These relationships are reflected in the plot of incoming solar radiation versus latitude and time of year. Note that the radiation tends to be greatest at the latitude where the sun is directly overhead (i.e., underneath the dashed line labeled 'solar declination'. The notable exceptions are the polar cap regions right around the times of the summer solstice. In these regions the day long sunlight delivers more solar energy than in the tropics, despite the larger solar zenith angles. Note that there is a strong equator-to-pole contrast in incoming solar radiation in the winter Hemisphere, but almost contrast in the summer hemisphere. The stronger wintertime contrasts drive a stronger atmospheric circulation with stronger jetstreams aloft and more vigorous storms in middle latitudes. The polar night regions are indicated by stippling. They are the sites of the 'ozone hole' phenomenon that we will be talking about in the final weeks of the course.
Here is a link to the sun-angle photo quiz that was a honework in the AtmS 211 honors class.
Thursday, October 22
3.2.8 The Greenhouse Effect
The presence of certain trace gases in the earth's atmosphere that are nearly transparent to incoming solar radiation, but at the same time are capable of absorbing and re-emitting infrared radiation emanating from the earth's surface has the effect of warming the surface of the earth by about 33 C, making it a much more habitable planet than it would be otherwise. The trace gases that have these special radiative properties are the ones whose molecules are comprised of three or more atoms. They are referred to as greenhouse gases because they trap heat near the surface of the earth. The most important greenhouse gases are carbon dioxide, water vapor and ozone, and others include methane, nitrous oxide and the various synthetic CFC's released from refrigerators and air conditioners.
In order to understand how greenhouse gases work, consider a hypothetical atmosphere that is all at a single temperature (independent of height) that is perfectly transparent to solar radiation but behaves as a black body in the infrared part of the spectrum: it absorbs all the radiation emitted by the earth's surface and emits the maximum possible amount of radiation, both upward to space and downward toward the earth, as determined from the same Stefan Boltzmann Law that we used in estimating the radiative equilibrium temperature of the planets. We will assume that the surface of the planet behaves as a black body too and that both the planet and its atmosphere are in radiative equilibrium.
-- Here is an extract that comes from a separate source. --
When the (0 0 1) surface plane of NaNi28Zn22Ga5 (C2/m) is calculated with RPBE (remark: on the NaNi4Zn2Ga side of (001), C next to Ni, O to Na, Ni and Zn), the DFT-RPBE energy of side-by-side CO2 dissociation products is -0.28 eV.
We ran RPBE on the (10-11) surface plane of Ca2Ag17 (R-3m) (remark: on (10−11), C next to Ag, O to Ag and Ca) and found that its DFT-RPBE energy of side-by-side CO2 dissociation products is 1.11 eV.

Assume that the incoming solar radiation is S watts per square meter and that all of it reaches the surface of the planet and is absorbed and re-emitted as infrared radiation. Since the planet is in radiative equilibrium, it must re-emit these S watts per square meter in the form of infrared radiation. All this upward infrared radiation from the surface of the planet will be absorbed by the overlying "black body" atmosphere. They will be re-emitted as infrared radiation: half (S/2) in the upward direction to space, and the other half (S/2) in the downward direction toward the surface of the planet, where they serve as an additional energt sourse, augmenting the S units of direct solar radiation. The S/2 units, in turn, must be re-emitted by the surface of the planet. They will all be absorbed by the atmosphere and re-emitted: half (S/4) upward and half (S/4) downward... It is clear that this calculation is going to go on forever, but each time we repeat it the numbers will be only half as large as they were in the previous round. The surface of the planet receives S watts per square meter of direct solar radiation plus S/2 + S/4 + S/8 + S/16.... units of downward infrared radiation from the atmosphere. Fortunately, this infinite series converges: as we take into account more and more terms, the total radiation emitted by the atmosphere in the downward direction approaches S and the total absorbed and emitted by the surface of the planet approaches 2S.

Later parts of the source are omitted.